TW: Brief mention of rape
I was once so insecure about my own writing that I convinced myself I needed to be in the perfect place in order to find inspiration.
When I started writing my book Once I Was You, my family and I were taking a trip to our house in Punta Cana, Dominican Republic. My husband had just built a deck for me there where my writer’s desk could look out into the forest, and I could be in complete solitude. It was my perfect place.
But then our flight was delayed for three days due to a snowstorm.
My husband is a man always looking to hone his inner creativity at any given moment, whether it’s at his studio back home or stuck in an airport in the middle of a snowstorm. It took him only a few moments before he turned to me and asked, “So you’re just going to sit here for three days and not write because you don’t think it's the ‘perfect place’? ” To me, that was a challenge. Me estaba retando.
My dear friend, Sandra Cisneros, once told me to approach writing as if you are sitting in your kitchen wearing your pajamas. That's the mental picture that I now apply to my writing. It should feel like an intimate moment, between myself and my reader.
In the end, I was lucky enough to spend the majority of my time writing Once I Was You in the Dominican Republic, on that deck, surrounded by trees, colorful hummingbirds, chickadees and Caribbean hawks. Every morning I would set up my laptop on a rickety desk, sip on my decaf coffee, and eat my bowl of oatmeal...other times I would have a big bowl of popcorn topped with nutritional yeast that would keep me going for hours.

To do |
In the piece about writing the book Once I Was You, what caused the flight to be delayed for three days?

Data shown |
Task: estimate the r2SCAN+SOC result for SrLaPS (R3m, #160).
Answer: hole mass (harmonic mean over directions) 0.756 m_e

Task: estimate the GLLB-SC result for magnesite (MgCO3) (+0.75% biaxial strain in the (0001) plane).
Answer: hole mass (harmonic mean over directions) 3.752 m_e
Calculated properties

## MgSn4Te5 (I4/m)
MACE-MPA-0 (machine-learned potential) results
bulk modulus: 35 GPa

## V2Pt3 (Cmcm)
DFT-PBEsol results
bulk modulus: 264 GPa

## AuTl (Pnma)
DFT-r2SCAN results
bulk modulus: 51 GPa

## CsScCdF6 (P312)
SevenNet-0 (machine-learned potential) results
bulk modulus: 26 GPa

Computed values

According to scalar-relativistic r2SCAN, an isolated neutral P–In atom pair (lowest electronic state found, interaction energy divided by the bare nuclear Coulomb repulsion) (remark: not checked against measurements) has a screening function at r = 0.6 Å of 0.0451, a screening function at r = 0.7 Å of 0.0322, a screening function at r = 0.8 Å of 0.0222, a screening function at r = 0.9 Å of 0.0152, a screening function at r = 1 Å of 0.0105 and a screening function at r = 1.1 Å of 0.00743.
At the PBE0-D3(BJ)/SMD//B3LYP-D4 level, the aqueous cleavage of the Ge-O bond of Ge(OH)3-OGeH3 (a cluster model of GeO2) by HF with H3O⁺ (3 further explicit waters, etchant at 1 mol/L, its parts already together, associative path) (remark: this method missed its lab check) shows a G_rel of the product complex (25 °C, reference: infinitely separated reactants) of 7.5 kJ/mol.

compound; symmetry; theory; result
In₂SeSn; I4̄2d; HSE; theoretical band gap 0.13 eV
I₂SeTh₂; R3̄m; r2SCAN+D4; "theoretical density 7.74 g/cm3; energy relative to competing phases 8 meV per atom; D(EF) 0.44 per eV per atom"
Br₂HLa; P6₃/mmc; HSE; theoretical band gap 4.90 eV
N₂OTiZn₂; Cmc2₁; r²SCAN; volume 11.9 Å3/atom
Ag2MgSiSe3S; Cm; HSE; theoretical Eg (direct) 1.99 eV
BHo₂Pt₈; Pm; r²SCAN; ΔHf -0.85 eV per atom
GaRa₃; P6₃/m; r²SCAN; total magnetic moment per atom 0.00 μB/atom
AuBaPtSn₂; P4/nmm; r²SCAN; total magnetic moment per atom 0.00 μB/atom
DFT results

Formula; Symmetry; Case; Theory; Remark; Result
Hf4MoC5; #166; neutral C vacancy defect (site 2 of 3), 30-atom supercell; r2SCAN+SOC; -; DOS near E_F (about ±0.4 eV) 0.274 states/eV per atom
Mg4Pd2Ag3; P-3m1; (10-10) surface, 15.6 Å film; MS1; -; DOS near E_F (about ±0.2 eV) 0.371 states/eV per atom
YRuPdSi2; #119; substitutional Ga impurity at the Si site, 1/10 substitution; PET-MAD-S 1.6 (machine-learned potential); -; energy of substitution 0.6 eV
Sr2FeAlO6; #123; -; GGA-PBEsol; -; "DOS near E_F (about ±0.4 eV) 0.332 states/eV per atom; degree of spin polarisation around E_F -8.39 %; max. atomic spin moment m_s 2.362 Bohr magnetons"
(11-20) AlB2-type hafnium diboride surface; #191; film 10.9 angstroms in thickness; DFT-LDA; doubtful: it includes the strain energy of another functional's geometry; surface energy σ 4.2 J/m^2
(11-20) AlGeP surface; #156; film 7.8 angstroms in thickness; HSEsol; -; calculated band gap 1.0 eV
MnPt2O6; #162; -; r2SCAN+rVV10; -; heat of formation -1.0 eV/atom
Au2AgZn; R-3m; (10-10) surface, 8.4 Å film; r²SCAN; doubtful: the cells may differ in a second way, such as a distortion that only some of them made, so their differences needn't come from the stated change; surface energy σ 0.9 J/m^2
LiH3O2; C2/m; neutral O vacancy (4-fold site), 48-atom cell; HSE06+D3; -; "mean outward displacement of first-shell atoms from the defect site -0.720 Å; largest host-atom relaxation distance 0.761 Å"
Nb3WMo2; #74; -; GGA-PBEsol; -; lowest zone-centre optic mode frequency (negative when imaginary) 126.2 cm⁻¹
Nb2Mn3Ir; #194; neutral Mn on the Nb site, 36-atom supercell; r²SCAN; -; "mean outward displacement of first-shell atoms from the defect site -0.023 Å; largest host-atom relaxation distance 0.093 Å"
Sc2PBi; R-3m; (11-20) surface, 5.7 Å film; GGA-PBEsol; -; DOS near E_F (about ±0.2 eV) 0.858 states/eV per atom
Fe6Co5Ni; P-3m1; -; SOGGA; -; "DOS near E_F (about ±0.4 eV) 0.957 states/eV per atom; degree of spin polarisation around E_F -67.58 %; max. atomic spin moment m_s 2.715 Bohr magnetons"
ordered SrTe0.5S0.5; #123; -; rev-vdW-DF2; -; energy of mixing ΔE_mix (reference states: SrTe and SrS, both in space group Fm-3m) 105.9 meV per atom
TiFeSi; #62; neutral Fe on the Si site, 24 atoms per supercell, pure elements as reference; SevenNet-l3i5 (machine-learned potential); -; ΔE_f 2.4 eV
(001) TlCO2H surface; #52; film 8.7 angstroms in thickness; WC; -; electron affinity (EA) 3.0 eV
(001) wolframite-type gallium tantalate surface; #13; film 5.0 angstroms in thickness; DFT-LDA; -; electron affinity (EA) 4.4 eV
Hf6VBi2; #157; -; OFR2; -; DOS near E_F (about ±0.4 eV) 0.769 states/eV per atom
W3MoSSe7; Pm; neutral Se vacancy (site 3 of 7), 24-atom cell, from the pure elements; HSE; doubtful: it includes the strain energy of another functional's geometry; ΔE_f 3.2 eV
Ag5Cu; -; (010) film, thickness ≈ 8 Å, indexed as {11-20} in the underlying hexagonal cell, Cd substituted for the outermost Ag; GGA-PBEsol; -; DOS near E_F (about ±0.2 eV) 0.316 states/eV per atom
Ga8N3P3Sb2; P1; O substituting for N (site 3 of 3), 1 in 6; HSE; doubtful: the cell isn't fully relaxed; DOS near E_F (about ±0.4 eV) 0.074 states/eV per atom
WC-type NbN; P-6m2; -; vdW-DF3-opt1; -; DOS near E_F (about ±0.4 eV) 0.158 states/eV per atom
(10-11) VNi6Ge6 surface; #191; film 11.3 angstroms in thickness; GGA-PBEsol; -; E_vac − E_F 4.8 eV
CoCu6Al; R-3m; (11-20) surface, 10.1 Å film; HSE; doubtful; degree of spin polarisation around E_F -7.29 %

1. BaGe6N8 (Imm2), no spin: DFT (r2SCAN) volumetric mass density 5.48 g/cm3, cohesive energy (E_coh) 4.60 eV atom⁻¹
2. Ag5Cr2F12 (C2/m): DFT (r2SCAN) volumetric mass density 5.32 g/cm3, energy above the convex hull of competing phases 53 meV atom⁻¹, cohesive energy (E_coh) 3.66 eV atom⁻¹
3. Dy2MnO6Tc (P21/c): r2SCAN+U volumetric mass density 8.02 g/cm3, energy above the convex hull of competing phases -8 meV atom⁻¹
4. GaNaTe2 (I4/mcm): r2SCAN+rVV10 volumetric mass density 5.10 g/cm3, energy above the convex hull of competing phases -3 meV atom⁻¹, cohesive energy (E_coh) 3.00 eV atom⁻¹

Computed values

RuO4 adsorbed on Si0.5Ge0.5(100)-(2×1), with one Cl on each dimer atom (coverage 0.82 per nm², reacted: split into RuO2 (on Ge and Si), O (on Ge and Si) and O (on Si), 2 Ru-O bonds opened) was studied in RPBE-D3//r2SCAN+rVV10 (remark: not checked against measurements; one random arrangement of the alloy; other products may be lower), where its energy change on reactive adsorption of the gas-phase molecule (negative if exothermic) equals -4.14 eV.
Within PBEsol ΔSCF on r2SCAN+rVV10 geometries, a Cl atom (bonded to Si) of intact adsorbed SiCl4 on beta-Si₃N₄ (0001) (clean surface) (0.67 nm⁻² coverage) (remark: its lab check passed, but had no case like this; the surface is metastable, as it has a lower form; at best metastable, as a reacted form is lower; less sure, as electrons probably drifted into a level that the hole pulls down) is found to have a binding energy E_b of the chlorine 2p3/2 level with respect to the vacuum level of the surface without adsorbates (calibrated to one measured line) of 205.81 eV.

First-principles data

Calculations on ZnSnO2 (space group I4mm) with MACE-MPA-0 (machine-learned potential) yield a formation energy per atom of -1.4 eV atom⁻¹.

Calculations on Mg6ZnSe7 (space group R-3m) with MACE-MPA-0 (machine-learned potential) yield a formation energy per atom of -1.1 eV atom⁻¹.

With r2SCAN, we obtain for Sn3Si5 (space group P-43m) (remark: doubtful: it includes the strain energy of another functional's geometry) a formation energy per atom of 0.1 eV atom⁻¹.

With PBE, we obtain for TiWRuCo (space group P4mm) a formation energy per atom of -0.2 eV atom⁻¹.

With PBEsol, we obtain for δ-MoN (space group P63mc) a formation energy per atom of -0.6 eV atom⁻¹. Experiment gives MoN (phase not stated) a formation enthalpy of -70 kJ/mol.

With rSCAN, we obtain for CdHgSSe (space group R3m) (remark: doubtful: it includes the strain energy of another functional's geometry) a formation energy per atom of -0.5 eV atom⁻¹.

Calculations on Pb2Ge5C (space group P3m1) with PBE (remark: doubtful: it includes the strain energy of another functional's geometry) yield a formation energy per atom of 0.6 eV atom⁻¹.

With r2SCAN, we obtain for Mg2PBr (space group P-6m2) a formation energy per atom of -0.9 eV atom⁻¹.

Calculations on WTi3Si4 (space group Pmm2) with PET-OMAD-S (machine-learned potential) yield a formation energy per atom of -0.5 eV atom⁻¹.

Calculations on Ga3PAs2 (space group P3m1) (P3m1 order with 17% unlike pairs) with revPBE yield a formation energy per atom of -0.4 eV atom⁻¹.

Calculations on Fe2PdNi (space group P3m1) with PET-OMat-S (machine-learned potential) yield a formation energy per atom of 0.1 eV atom⁻¹.

Calculations on YSc6AlN8 (space group Pmm2) with revPBE (remark: doubtful: it includes the strain energy of another functional's geometry) yield a formation energy per atom of -1.6 eV atom⁻¹.

Calculations on Cu2SiO3 (space group Cmc2_1) with SevenNet-l3i5 (machine-learned potential) yield a formation energy per atom of -1.5 eV atom⁻¹.

With PET-OMAD-S (machine-learned potential), we obtain for MgZnSeTe (space group R3m) a formation energy per atom of -0.6 eV atom⁻¹.

With PBE, we obtain for SmCoCu4Sn (space group Pnma) a formation energy per atom of -0.2 eV atom⁻¹.

With MACE-MPA-0 (machine-learned potential), we obtain for MAX-phase V2CGe a formation energy per atom of -0.5 eV atom⁻¹.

First-principles data

Q: What does r²SCAN give for Sr3YZn4 (#123)?
A: The lattice constant a is 3.793 Å, the lattice constant c is 15.21 Å, the density is 4.652 g/cm³, the mean distance to the nearest neighbour is 3.214 Å and the shortest distance between two atoms is 2.995 Å.

Task: estimate the r²SCAN result for Zr_Nb in CsNbCl6 (#166) (1 in 4).
Answer: lattice constant a 6.928 Å, lattice constant c 18.90 Å, mean distance from the doped site to its 6 nearest neighbours 2.467 Å and change in volume per atom 0.319 %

Crystal  Space group  Method  Cell volume per atom [A^3/atom]
Ca4SnBi4  P212121, #19  r2SCAN  33
GeIrO3  P-31m, #162  r2SCAN  13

With PBE, we obtain for Mn2OSe (I-4m2, No. 119) (remark: not the ground state; doubtful: it includes the strain energy of another functional's geometry) a formation enthalpy of -0.6 eV atom⁻¹.
With r2SCAN, we obtain for Ge3O8Sn (P2, No. 3) (+2% axial strain along [001] at fixed cross-section) (remark: doubtful) a hole conductivity effective mass (directional harmonic mean) of 2.025 m₀.
Calculations on BaO6SrZr2 (Pmm2, No. 25) (uniaxial strain ε = -1% along [010]) with MACE-MPA-0 (machine-learned potential) yield a strain energy per atom of 1.183 meV/atom and a uniaxial tensile stress (negative in compression) of -2.509 GPa.
With PBE, we obtain for GeLi8O6 (R-3, No. 148) (fixed Li8SnO6 cell) a calculated band gap Eg of 3.6 eV.
With PBE, we obtain for Bi4F3N3 (C2/m, No. 12) a formation enthalpy of -0.7 eV atom⁻¹.
Calculations on Be3Pb3S2Se4 (P4mm, No. 99) with PBEsol yield a calculated band gap Eg of 0.0 eV.
Calculations on cinnabar-type HgSe with LDA yield a calculated lowest direct bandgap of 0.604 eV. Experimentally, HgSe (F-43m) has a band gap of 0.0 eV (zero-gap material).
Calculations on BaCaO12Sb4 (P-31m, No. 162) with PBEsol yield a calculated band gap Eg of 2.9 eV.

Answer space |
A snowstorm.